Friday, 03/11/2011 3:44:06 PM

Friday, March 11, 2011 3:44:06 PM

Post# of 9091
8k filed.
Hello Mr. Tilton. Welcome to the mess.
Good bye Mr. Claudio.

The funny thing about this is that all the default judgements occurred on January 20th. They only waited until now to disclose it...after the pump.

Effective as of March 11, 2011, the Board of Directors of Helix Wind, Corp. (the “Company”) appointed James Tilton to the Board of Directors to fill one of the vacancies existing on the Board of Directors, and appointed Mr. Tilton as the Company’s Chief Operating Officer. James Tilton, 50, served as the President, Treasurer, Secretary and director of SEA Tiger, Inc., an information technology company, from its inception in January 1999 until his resignation in 2005. Mr. Tilton was reappointed to these positions in 2009. Mr. Tilton has also served as Chief Executive Officer, President, Secretary, Treasurer and sole director of NuMobile, Inc., a mobile computing technology company, since its formation in November 1999. From 1995 to 1996, Mr. Tilton was a stockbroker at Morgan Keegan. From 1997 to 1999, Mr. Tilton worked independently in the securities industry, specializing in corporate finance and investment banking. Mr. Tilton also serves as a director of Girasolar, Inc. and World Series of Golf, Inc. Since February 2010 Mr. Tilton has also served as chief operating officer of Savanna East Africa, Inc. Mr. Tilton has a B.A. in Political Science with an emphasis in Accounting/Business from the University of Louisville. The Company believes Mr. Tilton's experience as founder of SEA Tiger, Inc., in the securities industry and as a director of other public companies qualifies him to serve as a director of the Company.

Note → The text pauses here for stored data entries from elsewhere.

crystal, space group, case, method, remark, result
Hf2PdNiSi4, Pm, "Sb substituting for Si (site 4 of 4), 1 in 16", r²SCAN, -, average DOS within approximately ±0.4 eV of the Fermi level 0.448 states/eV per atom
B2 FeSi, -, "Sb_Si, 1 of 16 replaced", r2SCAN+SOC, -, average DOS within approximately ±0.4 eV of the Fermi level 0.652 states/eV per atom
Mg2Y2Pd8SnPb3, Cm, -, GGA-PBEsol, -, average DOS within approximately ±0.4 eV of the Fermi level 0.421 states/eV per atom; ΔH_mix relative to MgYPd4Sn2 (R-3m) and MgYPd4Pb2 (R-3m) -2.977 meV per atom
TiSnS2Se2, Cm, "V_Se⁰ (site 3 of 3), calculated in a cell of 36 atoms", r²SCAN, -, average DOS within approximately ±0.4 eV of the Fermi level 0.318 states/eV per atom
Ca2SnBiO6, R3, "Ca_i⁰, calculated in a cell of 30 atoms", GGA-PBEsol, "doubtful: the average over energy may be far from the value at the Fermi level itself, and can even change the other way", average DOS within approximately ±0.4 eV of the Fermi level 0.102 states/eV per atom
TaRu2Rh, P4/mmm, "Ta_Rh⁰, calculated in a cell of 32 atoms", r²SCAN, -, average DOS within approximately ±0.4 eV of the Fermi level 0.870 states/eV per atom
Ir4Cu3O12, Im-3, "neutral Ir interstitial, 38-atom cell", HSE06, "doubtful: the run may have ended in a false, metastable or unconverged electronic or spin state", average DOS within approximately ±0.4 eV of the Fermi level 0.330 states/eV per atom
PtAgF6, R-3, "neutral Ag-on-Pt antisite, 32-atom cell", r2SCAN+SOC, -, average DOS within approximately ±0.4 eV of the Fermi level 0.471 states/eV per atom
Hf2Zr2NbS10, P-3m1, "S_Hf⁰, calculated in a cell of 45 atoms", r2SCAN+D3(BJ), -, average DOS within approximately ±0.4 eV of the Fermi level 0.191 states/eV per atom
FeCo2, R3m, "neutral Co-on-Fe antisite (6-fold site), 24-atom cell", GAM, -, average DOS within approximately ±0.4 eV of the Fermi level 1.013 states/eV per atom; spin polarisation near the Fermi level -75.79 %; total magnetization of the cell 49.08 μB; largest local magnetic moment (spin contribution) 2.956 μB
Ba6O5F, C2/m, -, HSE06, -, average DOS within approximately ±0.4 eV of the Fermi level 0.172 states/eV per atom
Ca2Pd6Ge3, P31m, -, BEEF-vdW, -, average DOS within approximately ±0.4 eV of the Fermi level 0.474 states/eV per atom
La6Ir2PtNi, R3, "Pd_Pt, 1 of 4 replaced", GGA-PBEsol, -, average DOS within approximately ±0.4 eV of the Fermi level 0.756 states/eV per atom
Ni3ZnSi2, P6/mmm, -, MGGAC, -, average DOS within approximately ±0.4 eV of the Fermi level 0.397 states/eV per atom
ScFe4P2, P4_2/mnm, -, GGA-PBEsol, -, average DOS within approximately ±0.4 eV of the Fermi level 0.973 states/eV per atom; spin polarisation near the Fermi level -6.37 %; largest local magnetic moment (spin contribution) 0.659 μB
AgSn5, Fmmm, "neutral Sn vacancy (site 2 of 3), 24-atom cell", GGA-PBEsol, -, average DOS within approximately ±0.4 eV of the Fermi level 0.457 states/eV per atom
τ-MnAl, P4/mmm, "Zr substituting for Al, 1 in 16", r2SCAN+rVV10, -, average DOS within approximately ±0.4 eV of the Fermi level 0.531 states/eV per atom; spin polarisation near the Fermi level -37.04 %; total magnetization of the cell 41.56 μB; largest local magnetic moment (spin contribution) 2.833 μB
Y6GeTe3Se2, C2/m, "I_Te (site 1 of 2), 1 of 9 replaced", HSE06, -, average DOS within approximately ±0.4 eV of the Fermi level 0.335 states/eV per atom
Pt3In2, P63/mmc, "Fe substituting for In (site 3 of 3), 1 in 16", GGA-PBEsol, -, average DOS within approximately ±0.4 eV of the Fermi level 0.286 states/eV per atom; spin polarisation near the Fermi level -17.16 %; total magnetization of the cell 4.226 μB; largest local magnetic moment (spin contribution) 3.419 μB
Pt2Pd3, I4/mmm, "neutral Pt vacancy, 25-atom cell", HSE06, -, average DOS within approximately ±0.4 eV of the Fermi level 1.194 states/eV per atom
famatinite-type Cu3SbSe4, -, "Mo_Cu (site 1 of 2), 6.67% Mo-doped", GGA-PBEsol, -, average DOS within approximately ±0.4 eV of the Fermi level 0.401 states/eV per atom
D022 VAl3, I4/mmm, "Re_Al (site 2 of 2), 1 of 27 replaced", HSE06, -, average DOS within approximately ±0.4 eV of the Fermi level 0.293 states/eV per atom
VNi5In, P4/mmm, -, HISS, -, average DOS within approximately ±0.4 eV of the Fermi level 0.402 states/eV per atom
Nb3AlC2N2, P3m1, -, rMS-RPBEl, -, average DOS within approximately ±0.4 eV of the Fermi level 0.479 states/eV per atom
Au12CuIn3, P4/mmm, "V_In⁰ (site 2 of 2), calculated in a cell of 32 atoms", HSE06, -, average DOS within approximately ±0.4 eV of the Fermi level 0.249 states/eV per atom
TiTa2VC3, R3m, -, optPBE-vdW, "doubtful: the average over energy may be far from the value at the Fermi level itself, and can even change the other way", average DOS within approximately ±0.4 eV of the Fermi level 0.561 states/eV per atom
CuAl2O4, Fd-3m, -, AM05, -, average DOS within approximately ±0.4 eV of the Fermi level 0.500 states/eV per atom; spin polarisation near the Fermi level -65.31 %; largest local magnetic moment (spin contribution) 0.630 μB
BaCa2Mg, C2/m, "Cs_Ba, 1 of 8 replaced", r²SCAN, -, average DOS within approximately ±0.4 eV of the Fermi level 1.061 states/eV per atom
MnCo2Al, Fm-3m, "Pb_Mn, 25% Pb-doped", HISS, -, average DOS within approximately ±0.4 eV of the Fermi level 0.337 states/eV per atom; spin polarisation near the Fermi level -42.43 %; total magnetization of the cell 26.92 μB; largest local magnetic moment (spin contribution) 4.244 μB
GeSiC, P1, -, r2SCAN+rVV10+SOC, -, average DOS within approximately ±0.4 eV of the Fermi level 0.138 states/eV per atom
CrTa2NbC4, R3m, "Hf substituting for Nb, 1 in 4", r²SCAN, -, average DOS within approximately ±0.4 eV of the Fermi level 0.296 states/eV per atom; spin polarisation near the Fermi level 2.27 %; total magnetization of the cell 9.155 μB; largest local magnetic moment (spin contribution) 2.281 μB
Pt2Te3, C2/m, "Li_Pt (next to 3 Pt and 3 Te), 1 of 12 replaced", rVV10, -, average DOS within approximately ±0.4 eV of the Fermi level 0.411 states/eV per atom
Computed values

| formula | space group | case | lab value | functional | remark | result |
|---|---|---|---|---|---|---|
| Au | Fm-3m | - | plasma energy = 8.7 eV | LDA | - | electronic density of states near the Fermi level (within about 0.2 eV) 0.280 states/eV per atom; mean Fermi velocity ⟨vF⟩ 13.46 10⁵ m/s; direction-averaged Drude plasma frequency 9.044 eV; ⟨ρλ⟩ (orientational average) 8.228 10⁻¹⁶ Ω m² |
| Ga3AlAs4 | P-4m2 | - | - | PET-OMAD-S (machine-learned potential) | - | Debye temperature from elastic constants 320.6 K |
| trigonal Al2ScN3 | P3m1 | [0001] axis strained by +3%, remaining dimensions unchanged | - | GGA-PBE | - | conduction-band effective mass 1.30 m_0 |
| tetragonal MgNaAs | P4/nmm | - | - | WC | - | calculated Eg^dir 1.010 eV |
| fcc Cu | - | - | a = 3.608 Å (fcc, polycrystal, electrodeposited, 99.8% pure), density = 8.9 g/cm³ (fcc) | GGA-PBEsol | - | lattice constant a 3.567 Å; density 9.298 g cm⁻³; average distance from each atom to its closest neighbor 2.522 Å; average distance from Cu to its 12 nearest neighbors 2.522 Å |
| NaTl-type ZnLi | - | - | - | r²SCAN | - | incompressibility 47 GPa |
| Heusler ZrCu2Al | Fm-3m | - | - | SevenNet-l3i5 (machine-learned potential) | - | polycrystalline P-wave velocity 5.061 km/s; transverse sound velocity vt of the polycrystalline aggregate 2.045 km/s; Debye temperature from elastic constants 278.2 K |
| α-GeTe | R3m | uniaxial strain ∥ [1-100]: -1% | unstrained GeTe (R3m): shear modulus = 23.4 GPa (ultrasonic pulse-echo time of flight), Young's modulus = 50.9 GPa (resonant ultrasound spectroscopy at room temperature); unstrained GeTe (rhombohedral, R3m): Poisson's ratio = 0.25 (ceramic, 300 K, derived from ultrasonic sound velocities) | GGA-PBEsol | - | shear modulus (VRH average) 33.78 GPa; aggregate Young's modulus Y (VRH) 80.95 GPa; strain energy Es 0.649 meV per atom; uniaxial stress σ (positive in tension) -0.784 GPa; ν_VRH 0.198 |
| cubic Rh3Pd | Pm-3m | - | - | GGA-PBEsol | - | polycrystalline P-wave velocity 5.961 km/s; transverse sound velocity vt of the polycrystalline aggregate 3.215 km/s; Debye temperature from elastic constants 445.4 K |
| trigonal Al3P2N | P3m1 | - | - | r²SCAN | - | conduction-band effective mass 0.21 m_0 |
| zinc-blende AlP | F-43m | - | - | GGA-PBEsol | - | V/N 20.4 Å³/atom |
| zinc blende InAs | F-43m | under 1.5 GPa pressure | InAs (F-43m) at ambient pressure: volume = 27.79 Å³/atom (diffraction) | SCAN | - | V/N 27.5 Å³/atom |
| 3R-AlCuO2 | - | under 2 GPa pressure | - | LDA | - | calculated electronic band gap 2.17 eV |
| hexagonal TiGe | P63/mmc | - | - | MACE-MPA-0 (machine-learned potential) | - | V/N 21.7 Å³/atom |
| cubic SrF2 | - | under 15 GPa pressure | - | HSE06+D3(BJ) | - | calculated Eg^dir 10.11 eV |
| rhombohedral ZrCdO3 | R-3 | - | - | LDA | doubtful | orientationally averaged effective hole mass (harmonic average) 1.693 m_0 |
| cubic Zn4SeS3 | P-43m | - | - | GGA-PBEsol | - | formation energy -0.77 eV atom⁻¹ |
| tetragonal CsBr2F | P4/mmm | - | - | AM05 | - | calculated electronic band gap 1.60 eV |
| rhombohedral Ge2STe | R3m | - | - | rev-vdW-DF2 | - | V/N 23.8 Å³/atom |
| tetragonal InScN2 | P4/mmm | applied [001]–[110] shear of +3.6% | - | r²SCAN | - | average distance from each atom to its closest neighbor 2.290 Å; shortest In nearest-neighbour distance 2.290 Å; maximum first-shell In–neighbour separation r_max 2.312 Å |
| BN | F-43m | +0.5% biaxial strain in the (111) plane | unstrained BN (F-43m): volume = 5.91 Å³/atom (diffraction) | non-SCC DFTB (tight binding) | - | V/N 6.4 Å³/atom |
| alpha-NiS | - | under 5 GPa pressure | NiS (NiAs type, P63/mmc) at ambient pressure: density = 5.5 g/cm³; NiS (β, B8, P63/mmc) at ambient pressure: a = 3.42, c = 5.3 Å | GGA-PBEsol | - | lattice constant a 3.373 Å; cell length c 5.021 Å; density 6.091 g cm⁻³; average distance from each atom to its closest neighbor 2.317 Å; shortest S nearest-neighbour distance 2.317 Å; maximum first-shell S–neighbour separation r_max 2.317 Å |
| 4H-Ge | - | - | - | LDA | - | calculated electronic band gap 0.00 eV |
| wurtzite GaN | P63mc | at 12 GPa | GaN (P63mc) at ambient pressure: band gap = 3.42 eV (direct) | LDA | - | calculated electronic band gap 2.34 eV |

Kevin Claudio resigned from the Company’s Board of Directors effective as of March 11, 2011. His resignation was not due to any disagreements with the Company.

Item 8.01 Other Events

On March 2, 2011, the Company received notice that the Superior Court of the State of California, County of Orange (the “Court”) had granted Bluewater Partners, S.A. (“Bluewater”) request for a default judgment in the amount of $647,254.18 in the previously announced litigation involving the Bluewater promissory notes with the Company. The Company does not have the cash to pay the judgment and expects the default judgment to have a material adverse effect on the Company and its assets.

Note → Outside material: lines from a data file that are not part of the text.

{"formula": "CdZn₃S₃Se", "sg": "P3m1", "case": "neutral Cd-on-Zn antisite defect (next to 1 S and 3 Se), 32 atoms per supercell", "xc": "PBEsol", "calculated width of the largest electronic gap close to E_F [eV]": 1.185, "calculated highest occupied to lowest unoccupied eigenvalue gap [eV]": 1.185}
{"formula": "YAu₈Al₄", "sg": "P1̄", "xc": "HSE06", "DOS near E_F (about ±0.4 eV) [states/eV per atom]": 0.287}
{"formula": "Ag₃Cu₇", "sg": "R3̄m", "case": "Mn substituting for Cu (site 1 of 4), x_Mn = 4.76%", "xc": "BEEF-vdW", "DOS near E_F (about ±0.4 eV) [states/eV per atom]": 0.311, "spin polarization P close to the Fermi level [%]": -6.92, "total spin moment m_s of the cell [μ_B]": 3.964, "maximum local spin moment [μ_B]": 3.719}
{"formula": "HfTi3Cr2Ir2", "sg": "I4mm", "xc": "HSE12s", "V/N [Å³ per atom]": 14.7}
{"formula": "Sr₂MgZn", "sg": "Fm3̄m", "xc": "r2SCAN", "a-axis length [Å]": 8.083}
{"formula": "PoSbBr", "sg": "P3m1", "case": "two-dimensional crystal, 2-layer-thick film", "xc": "TASK", "remark": "doubtful", "CBM depth below vacuum [eV]": 6.22}
{"formula": "Pb₄S₃Se(100) surface", "sg": "Pmmn", "case": "6.3 Å slab", "xc": "WC", "remark": "doubtful: it includes the strain energy of another functional's geometry", "γ_surf [J/m²]": 0.71}
{"formula": "CuNb₂Se₆", "case": "two-dimensional crystal", "xc": "r2SCAN+rVV10", "DOS near E_F (about ±0.4 eV) [states/eV per atom]": 0.346}
{"formula": "InPS2Se2", "sg": "P1", "case": "Cl substituting for S (site 1 of 2), 1 in 12", "xc": "r2SCAN", "total spin moment m_s of the cell [μ_B]": 1, "maximum local spin moment [μ_B]": 0.240}
{"formula": "Ag3PSe4", "sg": "Pmn21", "case": "Cr substituting for P, 1 in 4", "xc": "r2SCAN+rVV10", "total spin moment m_s of the cell [μ_B]": 1.001, "maximum local spin moment [μ_B]": 2.024}
{"formula": "Ir₅CoAl₄", "sg": "P4/mmm", "xc": "HSE06", "DOS near E_F (about ±0.2 eV) [states/eV per atom]": 0.104, "spin polarization P close to the Fermi level [%]": 24.51, "maximum local spin moment [μ_B]": 2.354}
{"formula": "Au₃GaAl₂", "sg": "P2₁/m", "case": "neutral Al self-interstitial, 24 atoms per supercell", "xc": "HSEsol", "DOS near E_F (about ±0.4 eV) [states/eV per atom]": 0.188}
{"formula": "L12 TiPt₃", "sg": "Pm3̄m", "case": "Sc substituting for Pt, x_Sc = 16.7%", "xc": "LDA", "DOS near E_F (about ±0.4 eV) [states/eV per atom]": 0.794}
{"formula": "Mg₆LaCu₂", "sg": "P4/mmm", "case": "Mn substituting for Cu, x_Mn = 25%", "xc": "LDA", "remark": "doubtful: the k-mesh, or the interpolation on it, may be too coarse", "DOS near E_F (about ±0.4 eV) [states/eV per atom]": 0.612, "spin polarization P close to the Fermi level [%]": -12.95}
{"formula": "Ag₃In₂GaSe₆", "sg": "C2", "xc": "HSE06", "calculated width of the largest electronic gap close to E_F [eV]": 1.109, "calculated highest occupied to lowest unoccupied eigenvalue gap [eV]": 1.109}
{"formula": "D022 titanium trialuminide", "case": "Pt substituting for Al (site 2 of 2), site fraction 1/27", "xc": "vdW-DF3-opt1", "DOS near E_F (about ±0.4 eV) [states/eV per atom]": 0.541}
{"formula": "ZrAuIn(112̄0) surface", "sg": "P6₃mc", "case": "6.9 Å slab", "xc": "TM", "DOS near E_F (about ±0.2 eV) [states/eV per atom]": 0.973}
{"formula": "RuCo₄Si₅(110) surface", "sg": "P4/mmm", "case": "8.0 Å slab", "xc": "PBEsol", "electron work function [eV]": 4.80}
{"formula": "Nb₃CN₂", "sg": "Immm", "case": "neutral C-on-N antisite defect, 30 atoms per supercell, pure elements as reference", "xc": "r2SCAN", "E_form [eV]": 0.87}
{"formula": "Rb₃Mn₂Br₇", "sg": "I4/mmm", "case": "neutral Mn vacancy, 24 atoms per supercell", "xc": "r2SCAN", "remark": "not the ground state", "mean radial displacement of the defect's first coordination shell (positive outward) [Å]": 0.209, "maximum atomic displacement in the host lattice [Å]": 0.236}
{"formula": "Fr₅Br₂I₃", "sg": "C2/m", "xc": "r2SCAN", "remark": "doubtful", "directionally averaged hole effective mass (harmonic mean) [mₑ]": 1.911}
{"formula": "CoPdNi₅(112̄0) surface", "sg": "R3m", "case": "6.3 Å slab", "xc": "EAM (force field)", "γ_surf [J/m²]": 1.91}
{"formula": "MgCu₃S₂Te₂", "sg": "C2", "xc": "PBEsol", "mass density [g/cc]": 5.224, "⟨d_NN⟩ [Å]": 2.326, "a-axis length [Å]": 10.82, "lattice parameter b [Å]": 6.261, "unit-cell edge length c [Å]": 5.309, "lattice parameter β (conventional cell) [degrees]": 109.2}
{"formula": "SrPdF₆", "sg": "R3̄", "case": "neutral Pd vacancy, 32 atoms per supercell", "xc": "HSE06", "calculated highest occupied to lowest unoccupied eigenvalue gap [eV]": 3.294, "total spin moment m_s of the cell [μ_B]": 4, "maximum local spin moment [μ_B]": 0.660}
{"formula": "Y₂Co₂Ga(100) surface", "sg": "Cmmm", "case": "7.4 Å slab", "xc": "HSE06", "calculated E_g [eV]": 0.00}
{"formula": "RbKAuSb", "sg": "Ama2", "xc": "HSE06", "calculated width of the largest electronic gap close to E_F [eV]": 1.590, "calculated highest occupied to lowest unoccupied eigenvalue gap [eV]": 1.590}
{"formula": "MgPd₇Sb₂As₂", "sg": "C2/m", "xc": "PET-MAD-S 1.6 (machine-learned potential)", "bulk modulus K [GPa]": 102}
{"formula": "PdCuSn(001) surface", "sg": "I4/mmm", "case": "13.5 Å slab", "xc": "r2SCAN", "γ_surf [J/m²]": 0.82}
{"formula": "Ba2GeBi5", "sg": "I4mm", "case": "neutral Bi vacancy (5-fold site), 32-atom cell, from the pure elements", "xc": "optB88-vdW", "remark": "doubtful: it includes the strain energy of another functional's geometry", "E_form [eV]": 0.72}
{"formula": "HfPdCu", "case": "(110)-cut slab, thickness ≈ 7 Å, Co substituted for the outermost Cu", "xc": "PBEsol", "DOS near E_F (about ±0.2 eV) [states/eV per atom]": 0.947, "spin polarization P close to the Fermi level [%]": -51.48, "maximum local spin moment [μ_B]": 1.140}
{"formula": "Rh₂MoO₆", "sg": "P4₂/mnm", "xc": "PET-OMat-S (machine-learned potential)", "V/N [Å³ per atom]": 11.0, "experiment": "volume 10.68 Å³/atom (diffraction)"}
{"formula": "SrBi₂TiO₆", "sg": "R3", "xc": "r2SCAN+D3(BJ)", "average high-frequency dielectric constant": 5.660, "directionally averaged long-wavelength refractive index": 2.379}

On March 8, 2011, the Superior Court of California, County of San Diego granted Gordon & Rees LLP’s request for a default judgment in the amount of $110,938.18 in the previously announced lawsuit against the Company. The Company does not have the cash to pay the judgment and expects the default judgment to have a material adverse effect on the Company and its assets.